Heirs To The Spirit, Heirs To Freedom

December 28, 2014
Luke 2:22-40; Galatians 4:4-7; Psalm 148

Good morning. Happy Christmas! ¡Feliz Navidad! Joyeaux Noël! Fröhe Weihnachten! Selamat Hari Natal! I would like to take about 30 seconds and have everyone greet those around them in the spirit of the season.

If you’re on Facebook, you’ve probably seen the little slideshows floating around, showing off your friends’ 2014 in review. Facebook asked me if I wanted to share my own. I shouted “No!” at the screen when it first appeared. First, it’s just not me; second, unlike most people who are posting these slideshows, I did not have a great 2014.

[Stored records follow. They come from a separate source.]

Relaxed surfaces of ScCrTeO6 (P-31c)

Miller indices refer to the conventional cell with roughly a = 5.1 Å, c = 9.1 Å. A slab's termination, or an adsorbate's site, needn't be the most stable one. Unless it was free, the lattice is the bulk crystal's, which may come from another functional.

A (0001) slab (8 Cr, 48 O, 8 Sc and 8 Te atoms), relaxed in r2SCAN+U:
72
Lattice="5.0562 0 0 0 8.7576 0 0 0 33.1024" pbc="T T F"
O 4.053 1.682 8.615
O 1.541 2.67 8.552
O 4.503 4.421 8.561
O 1.596 6.039 8.56
O 4.11 7.143 8.629
O 1.844 8.689 8.639
Sc 2.552 4.327 8.916
Te 2.506 1.346 9.603
Te 0.022 5.948 9.637
Cr 5.037 2.873 9.679
Cr 2.554 7.327 9.706
O 3.242 2.99 10.603
O 0.961 4.462 10.577
O 3.405 5.684 10.638
O 3.326 0.052 10.806
O 0.914 1.486 10.751
O 0.831 7.215 10.809
Sc 0.011 0.029 11.943
Sc 2.526 4.357 12.086
O 4.187 1.582 13.203
O 1.606 2.854 13.227
O 4.329 4.341 13.198
O 1.674 5.924 13.222
O 4.132 7.222 13.198
O 1.77 8.725 13.228
Cr 2.528 1.454 14.277
Te 5.051 2.914 14.288
Cr 0.001 5.843 14.271
Te 2.534 7.302 14.263
O 0.845 1.541 15.333
O 3.435 2.879 15.329
O 0.759 4.341 15.331
O 3.379 5.926 15.323
O 0.92 7.244 15.325
O 3.302 8.72 15.324
Sc 0.003 8.741 16.546
Sc 2.525 4.395 16.556
O 1.769 0.038 17.772
O 4.15 1.5 17.774
O 1.683 2.838 17.769
O 4.282 4.416 17.779
O 1.608 5.892 17.777
O 4.205 7.21 17.779
Te 2.533 1.465 18.815
Cr 0 2.925 18.826
Te 5.05 5.834 18.839
Cr 2.528 7.294 18.831
O 3.255 0.038 19.904
O 0.922 1.524 19.875
O 3.397 2.796 19.899
O 0.758 4.411 19.875
O 3.453 5.915 19.905
O 0.854 7.213 19.88
Sc 0.003 0.022 21.016
Sc 2.517 4.35 21.16
O 4.258 4.326 22.296
O 1.697 5.921 22.293
O 1.614 2.893 22.351
O 4.342 1.389 22.499
O 4.18 7.453 22.465
O 1.567 8.674 22.526
Cr 2.548 1.506 23.423
Cr 5.03 5.81 23.396
Te 0.022 3.032 23.499
Te 2.506 7.188 23.466
Sc 5.032 0.051 24.187
O 3.532 2.697 24.487
O 0.684 4.447 24.464
O 3.475 5.994 24.474
O 0.932 7.097 24.542
O 3.082 8.715 24.542
O 0.987 1.709 24.551

A (0001) slab (8 Cr, 48 O, 8 Sc and 8 Te atoms, net moment 0.8 μB), relaxed in r2SCAN+U with the first 36 atoms held:
72
Lattice="5.0562 0 0 0 8.7576 0 0 0 31.8819" pbc="T T F"
O 1.767 0.037 12.001
O 4.141 1.512 12.001
O 1.677 2.83 12.001
O 4.295 4.416 12.001
O 1.612 5.89 12.001
O 4.205 7.209 12.001
Te 2.528 1.46 13.055
Cr 0 2.919 13.055
Te 0 5.838 13.055
Cr 2.528 7.298 13.055
O 3.289 0.037 14.11
O 0.916 1.512 14.11
O 3.379 2.83 14.11
O 0.761 4.416 14.11
O 3.444 5.89 14.11
O 0.851 7.209 14.11
Sc 0 0 15.331
Sc 2.528 4.379 15.331
O 4.205 1.549 16.551
O 1.612 2.867 16.551
O 4.295 4.342 16.551
O 1.677 5.928 16.551
O 4.141 7.246 16.551
O 1.767 8.72 16.551
Cr 2.528 1.46 17.606
Te 0 2.919 17.606
Cr 0 5.838 17.606
Te 2.528 7.298 17.606
O 0.851 1.549 18.661
O 3.444 2.867 18.661
O 0.761 4.342 18.661
O 3.379 5.928 18.661
O 0.916 7.246 18.661
O 3.289 8.72 18.661
Sc 0 0 19.881
Sc 2.528 4.379 19.881
O 1.49 2.654 7.398
O 4.018 7.033 7.398
O 1.86 0.038 7.47
O 3.978 1.714 7.459
O 4.388 4.417 7.471
O 1.45 6.093 7.459
Cr 2.481 1.411 8.35
Cr 5.009 5.79 8.35
Te 5.048 2.912 8.506
Te 2.52 7.291 8.506
O 0.774 4.368 9.528
O 3.302 8.747 9.528
O 0.898 1.542 9.562
O 3.425 2.893 9.562
O 3.426 5.92 9.562
O 0.897 7.272 9.562
Sc 2.524 4.365 10.739
Sc 5.052 8.744 10.739
O 2.093 5.755 21.31
O 4.38 1.389 21.415
O 1.562 3.1 21.362
O 3.908 4.041 21.388
O 4.171 7.693 21.359
O 1.503 8.692 21.357
Te 0.004 5.805 22.006
Te 2.508 1.486 22.275
Cr 2.553 7.32 22.319
Cr 5.018 2.898 22.415
Sc 2.545 4.447 23.017
Sc 5.03 8.69 23.047
O 0.952 6.995 23.328
O 0.584 4.452 23.372
O 3.607 6.089 23.373
O 3.078 0.052 23.491
O 0.973 1.629 23.484
O 3.418 2.696 23.526

A (10-12) slab (8 Cr, 48 O, 8 Sc and 8 Te atoms), relaxed in r2SCAN+U:
72
Lattice="5.0562 0 0 0 12.6304 0 0 0 26.8055" pbc="T T F"
O 4.073 0.279 7.443
O 1.591 6.657 7.48
O 0.9 3.979 7.827
O 3.382 10.292 7.854
Cr 0.12 5.615 8.161
Te 2.673 11.969 8.246
O 1.677 1.026 8.258
O 4.172 7.469 8.335
Sc 2.339 3.154 8.68
O 0.94 11.27 8.666
O 3.391 5.014 8.809
Sc 4.965 9.33 8.8
Cr 0.045 0.42 9.104
Te 2.545 6.748 9.077
O 4.331 2.176 9.508
O 1.768 8.503 9.494
O 0.934 5.934 9.88
O 3.428 12.213 9.949
O 1.61 3.221 10.617
O 4.193 9.563 10.653
O 0.813 0.663 10.948
O 3.304 6.942 10.869
Te 5.049 2.393 11.259
Cr 2.513 8.711 11.294
O 4.198 4.11 11.527
O 1.593 10.459 11.578
Sc 5.039 6.066 11.763
Sc 2.515 12.403 11.88
O 3.449 1.68 12.063
O 0.84 8.022 12.091
Cr 2.53 3.418 12.337
Te 5.056 9.729 12.39
O 1.763 5.22 12.672
O 4.298 11.48 12.663
O 0.849 2.584 12.987
O 3.438 8.936 13.057
O 4.146 6.245 13.749
O 1.679 12.596 13.818
O 3.287 3.701 14.143
O 0.765 9.961 14.134
Te 2.529 5.452 14.415
Cr 5.054 11.763 14.469
O 4.135 0.87 14.742
O 1.688 7.159 14.715
Sc 0.013 2.778 14.926
Sc 2.545 9.115 15.043
O 0.935 4.722 15.228
O 3.387 11.071 15.278
Te 2.535 0.157 15.546
Cr 0.015 6.469 15.511
O 1.716 1.887 15.857
O 4.28 8.239 15.937
O 3.391 5.618 16.152
O 0.918 11.96 16.188
O 4.156 2.967 16.856
O 1.595 9.247 16.926
O 3.253 0.375 17.298
O 0.76 6.677 17.312
Cr 2.483 2.13 17.701
Te 5.039 8.433 17.728
Sc 2.619 5.85 18.006
O 4.193 10.167 17.997
O 1.588 3.911 18.14
Sc 0.189 12.027 18.126
O 0.851 1.524 18.548
O 3.413 7.712 18.47
Te 4.912 3.212 18.559
Cr 2.408 9.566 18.644
O 4.202 4.889 18.951
O 1.628 11.202 18.979
O 0.937 8.524 19.325
O 3.512 2.271 19.363

A (10-13) slab (20 Cr, 120 O, 20 Sc and 20 Te atoms), relaxed in r2SCAN+U with the first 68 atoms held:
180
Lattice="10.1124 0 0 -2.5281 15.9812 0 0 0 27.3598" pbc="T T F"
O 1.767 8.439 11.598
O 6.823 8.439 11.598
Cr 2.528 10.27 11.612
Cr 7.584 10.27 11.612
O -1.612 12.028 11.678
O 3.444 12.028 11.678
Sc 2.528 13.966 11.82
Sc 7.584 13.966 11.82
Cr 0 1.68 12.028
Cr 5.056 1.68 12.028
O 0.761 3.511 12.043
O 5.817 3.511 12.043
O 1.612 15.903 11.963
O 6.669 15.903 11.963
O -0.916 7.227 12.437
O 4.141 7.227 12.437
O 0.851 10.944 12.429
O 5.907 10.944 12.429
O -0.761 14.691 12.802
O 4.295 14.691 12.802
Te 2.528 0.48 12.859
Te 7.584 0.48 12.859
O 3.379 2.207 12.946
O 8.436 2.207 12.946
Sc 2.528 4.175 13.067
Sc 7.584 4.175 13.067
O 1.677 6.143 13.188
O 6.733 6.143 13.188
Te 2.528 7.871 13.275
Te 7.584 7.871 13.275
O 3.289 9.641 13.332
O 8.346 9.641 13.332
O 0.916 1.123 13.697
O 5.972 1.123 13.697
O 1.677 13.388 13.705
O 6.733 13.388 13.705
O -0.761 4.84 14.092
O 4.295 4.84 14.092
Cr 0 6.671 14.106
Cr 5.056 6.671 14.106
O 0.916 8.429 14.171
O 5.972 8.429 14.171
Sc 0 10.366 14.314
Sc 5.056 10.366 14.314
O -0.916 12.304 14.456
O 4.141 12.304 14.456
Cr 0 14.062 14.522
Cr 5.056 14.062 14.522
O 0.761 15.893 14.536
O 5.817 15.893 14.536
O 1.612 3.628 14.931
O 6.669 3.628 14.931
O 3.379 7.345 14.922
O 8.436 7.345 14.922
O 1.767 11.092 15.296
O 6.823 11.092 15.296
Te 2.528 12.862 15.353
Te 7.584 12.862 15.353
O -1.677 14.589 15.44
O 3.379 14.589 15.44
Sc 0 0.576 15.561
Sc 5.056 0.576 15.561
O 4.205 2.544 15.682
O 9.261 2.544 15.682
Te 0 4.271 15.769
Te 5.056 4.271 15.769
O 0.761 6.041 15.826
O 5.817 6.041 15.826
O 4.151 14.182 7.413
O -0.989 14.3 7.437
Te 2.389 7.885 7.748
O 2.871 9.774 7.665
O 7.937 9.779 7.67
O 1.815 5.73 7.834
Te 7.452 7.868 7.758
O 6.874 5.748 7.852
O 1.62 13.307 8.069
O 6.732 13.438 8.096
Te 2.632 15.171 8.151
O 0.844 0.853 8.306
O 6.041 0.866 8.353
Sc 2.605 11.53 8.367
Sc 7.651 11.506 8.364
Te -2.382 15.121 8.384
O 0.816 8.211 8.679
O 5.883 8.22 8.681
O 4.048 4.473 8.786
O 9.092 4.456 8.787
O 6.004 15.705 8.942
Cr 0.076 13.894 9.047
Cr 5.06 13.923 9.021
O 0.914 15.713 9.043
O -0.656 12.042 9.08
O 4.439 12.038 9.069
Cr 2.456 5.305 9.319
Cr 7.516 5.311 9.342
O 3.307 7.18 9.329
O 8.369 7.178 9.342
Sc 2.451 1.592 9.448
Sc 7.478 1.65 9.441
O 1.559 3.499 9.428
O 6.604 3.529 9.439
O 3.343 14.509 9.858
O 1.603 10.819 9.975
O 6.666 10.83 9.977
O -1.632 14.517 10.002
O 4.275 2.274 10.333
O 9.348 2.263 10.336
Te -0.057 4.08 10.363
Te 4.987 4.095 10.371
O 0.883 5.781 10.395
O 5.938 5.793 10.41
Sc -0.008 7.753 10.464
Sc 5.037 7.76 10.462
O -0.872 9.785 10.639
O 4.189 9.795 10.637
Te 0.008 11.484 10.813
Te 5.068 11.499 10.814
O 0.802 13.242 10.811
O 5.853 13.262 10.806
O 1.663 0.985 11.21
O 6.72 0.977 11.214
O 3.42 4.744 11.248
O 8.484 4.735 11.243
O -0.806 9.792 16.249
O 4.257 9.78 16.245
O 0.924 13.539 16.173
O 5.956 13.534 16.179
Cr 2.524 3.066 16.59
Cr 7.58 3.057 16.591
O 1.7 1.246 16.674
O 6.775 1.218 16.662
O 3.478 4.79 16.724
O 8.531 4.779 16.733
Sc 2.547 6.826 16.804
Sc 7.605 6.834 16.803
O 3.3 12.336 17.037
O -1.796 12.358 17.045
O 1.625 8.716 17.081
O 6.687 8.729 17.092
Cr 2.565 10.454 17.083
Cr 7.625 10.484 17.087
O 9.12 0.049 17.449
O 5.923 3.73 17.406
O 0.869 3.751 17.402
O 4.05 0.13 17.463
O -0.731 7.392 17.774
O 4.333 7.387 17.775
Sc 5.129 12.941 17.926
Te -0.019 9.262 17.99
Te 5.04 9.254 17.987
Sc 0.185 12.972 18.034
O 0.919 10.976 18.076
O 5.944 11.013 18.065
Te 2.413 0.739 18.413
Te 7.482 0.685 18.377
O 8.223 2.507 18.376
O 3.157 2.569 18.381
O 4.158 14.903 18.369
O -0.997 14.981 18.375
O 1.788 6.215 18.564
O 6.847 6.211 18.561
O 3.493 10.034 18.692
O -1.562 10.056 18.695
O 6.692 13.768 19.045
Cr 7.353 15.303 19.018
Sc 4.925 3.243 19.088
Sc -0.129 3.257 19.075
O 1.541 13.771 19.051
Cr 2.328 15.417 19.07
Cr 0.292 6.61 19.179
Cr 5.354 6.606 19.18
O 5.935 1.29 19.314
O 0.83 1.355 19.284
O 0.479 8.374 19.647
O 5.544 8.372 19.647
O -0.352 5.047 19.777
O 4.717 5.031 19.772
O 3.4 0.34 19.945
O 8.576 0.271 19.893

A (2-1-14) slab (16 Cr, 96 O, 16 Sc and 16 Te atoms), relaxed in r2SCAN+U:
144
Lattice="8.7576 0 0 0 13.6049 0 0 0 29.3251" pbc="T T F"
O 8.729 2.423 7.483
O 0.029 9.225 7.483
O 1.375 4.619 8.41
O 7.221 4.552 8.418
O 1.537 11.355 8.418
O 7.383 11.422 8.41
Cr 1.43 2.809 8.735
Cr 7.328 9.612 8.735
Te 7.418 2.744 8.778
Sc 0.068 5.916 8.806
Te 1.34 9.546 8.778
Sc 8.69 12.719 8.806
O 7.175 0.814 8.931
O 1.583 7.616 8.931
O 1.585 0.753 8.973
O 7.173 7.555 8.973
O 4.376 0.445 9.145
O 4.382 7.248 9.145
O 5.839 2.74 9.889
O 2.918 9.542 9.889
O 2.976 2.721 9.985
O 5.781 9.524 9.985
O 0.024 2.8 10.103
O 8.734 9.602 10.103
Te 2.941 0.764 10.304
Cr 5.812 0.776 10.344
Cr 2.946 7.579 10.344
Te 5.816 7.567 10.304
Sc 4.369 4.187 10.575
Sc 4.389 10.989 10.575
O 5.899 5.652 10.735
O 2.859 12.455 10.735
O 2.827 5.633 10.778
O 5.93 12.435 10.778
O 0.029 5.573 10.857
O 8.729 12.375 10.857
O 1.582 0.882 11.716
O 4.335 0.947 11.689
O 4.422 7.749 11.689
O 7.176 7.684 11.716
O 7.263 0.836 11.79
O 1.494 7.639 11.79
Te 1.456 5.745 12.135
Cr 7.287 5.742 12.115
Cr 1.471 12.544 12.115
Te 7.302 12.547 12.135
Sc 0.049 2.279 12.152
Sc 8.709 9.082 12.152
O 1.532 3.829 12.427
O 7.204 3.768 12.446
O 1.554 10.571 12.446
O 7.226 10.632 12.428
O 4.418 3.697 12.532
O 4.34 10.499 12.532
O 0.034 5.877 13.427
O 8.723 12.679 13.427
O 2.838 5.812 13.48
O 5.886 5.751 13.519
O 2.872 12.554 13.519
O 5.919 12.615 13.48
Sc 4.377 0.463 13.753
Cr 2.918 3.865 13.825
Te 5.867 3.853 13.82
Sc 4.381 7.266 13.753
Te 2.89 10.655 13.82
Cr 5.839 10.668 13.825
O 2.838 1.909 14.144
O 5.901 1.947 14.103
O 2.857 8.75 14.103
O 5.919 8.711 14.144
O 0.055 1.83 14.228
O 8.703 8.633 14.228
O 4.433 3.995 15.098
O 4.324 10.798 15.098
O 1.522 3.878 15.222
O 7.217 3.917 15.181
O 1.541 10.719 15.181
O 7.236 10.68 15.222
Te 1.488 1.972 15.505
Cr 7.297 1.96 15.501
Cr 1.46 8.763 15.501
Te 7.269 8.775 15.505
Sc 8.755 5.362 15.572
Sc 0.002 12.165 15.572
O 7.217 0.013 15.845
O 1.507 0.074 15.806
O 1.54 6.815 15.845
O 7.251 6.877 15.806
O 4.344 6.751 15.898
O 4.413 13.554 15.898
O 0.039 2.128 16.793
O 8.719 8.931 16.793
O 5.91 1.996 16.898
O 2.825 2.057 16.879
O 2.847 8.798 16.898
O 5.932 8.86 16.879
Cr 2.908 0.084 17.21
Te 5.834 0.081 17.19
Sc 4.428 3.546 17.173
Te 2.923 6.883 17.19
Cr 5.849 6.886 17.21
Sc 4.33 10.349 17.173
O 2.884 4.989 17.535
O 5.873 11.792 17.535
O 5.961 4.944 17.609
O 8.714 4.879 17.636
O 0.044 11.681 17.636
O 2.797 11.746 17.609
O 7.206 0.192 18.547
O 4.408 0.252 18.468
O 1.552 6.995 18.547
O 4.35 7.055 18.468
O 1.52 0.173 18.59
O 7.238 6.976 18.59
Sc 8.748 1.639 18.75
Sc 0.01 8.441 18.75
Cr 1.433 5.049 18.981
Te 7.32 5.061 19.021
Te 1.437 11.864 19.021
Cr 7.324 11.852 18.981
O 4.403 3.025 19.222
O 4.355 9.828 19.222
O 7.355 3.104 19.34
O 1.403 9.907 19.34
O 1.46 3.086 19.436
O 7.297 9.888 19.436
O 8.755 5.38 20.18
O 0.003 12.183 20.18
O 2.796 5.012 20.394
O 5.963 5.073 20.352
O 5.962 11.814 20.394
O 2.794 11.875 20.352
Te 3.039 3.082 20.547
Sc 4.311 6.712 20.519
Te 5.719 9.884 20.547
Sc 4.446 13.514 20.519
Cr 5.809 3.016 20.59
Cr 2.949 9.819 20.59
O 5.753 1.206 20.915
O 2.842 1.273 20.907
O 3.004 8.008 20.915
O 5.916 8.076 20.907
O 4.35 3.403 21.842
O 4.408 10.205 21.842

Almost a year ago, on 31 December 2013, I came out as bisexual as publically as I could on social media and my blog after slowly coming out to many friends and a few family members over the previous five years. A great weight had been lifted from my shoulders. I breathed a sigh of relief, and while I knew things wouldn’t always be rainbows, sunshine, and bunnies, I had hope 2014 would be a good year. I was finally free to be myself, I could be open about being with my boyfriend, I had my health, I had the support of many friends, I had security with my two jobs. Things weren’t perfect, but they were definitely looking up.

But 2014 had other plans. I’m certain many of you here today feel the same way I do about 2014. Forgive me in advance, but I could probably sum up 2014 in one word, what my mother calls “the Mennonite swear word”.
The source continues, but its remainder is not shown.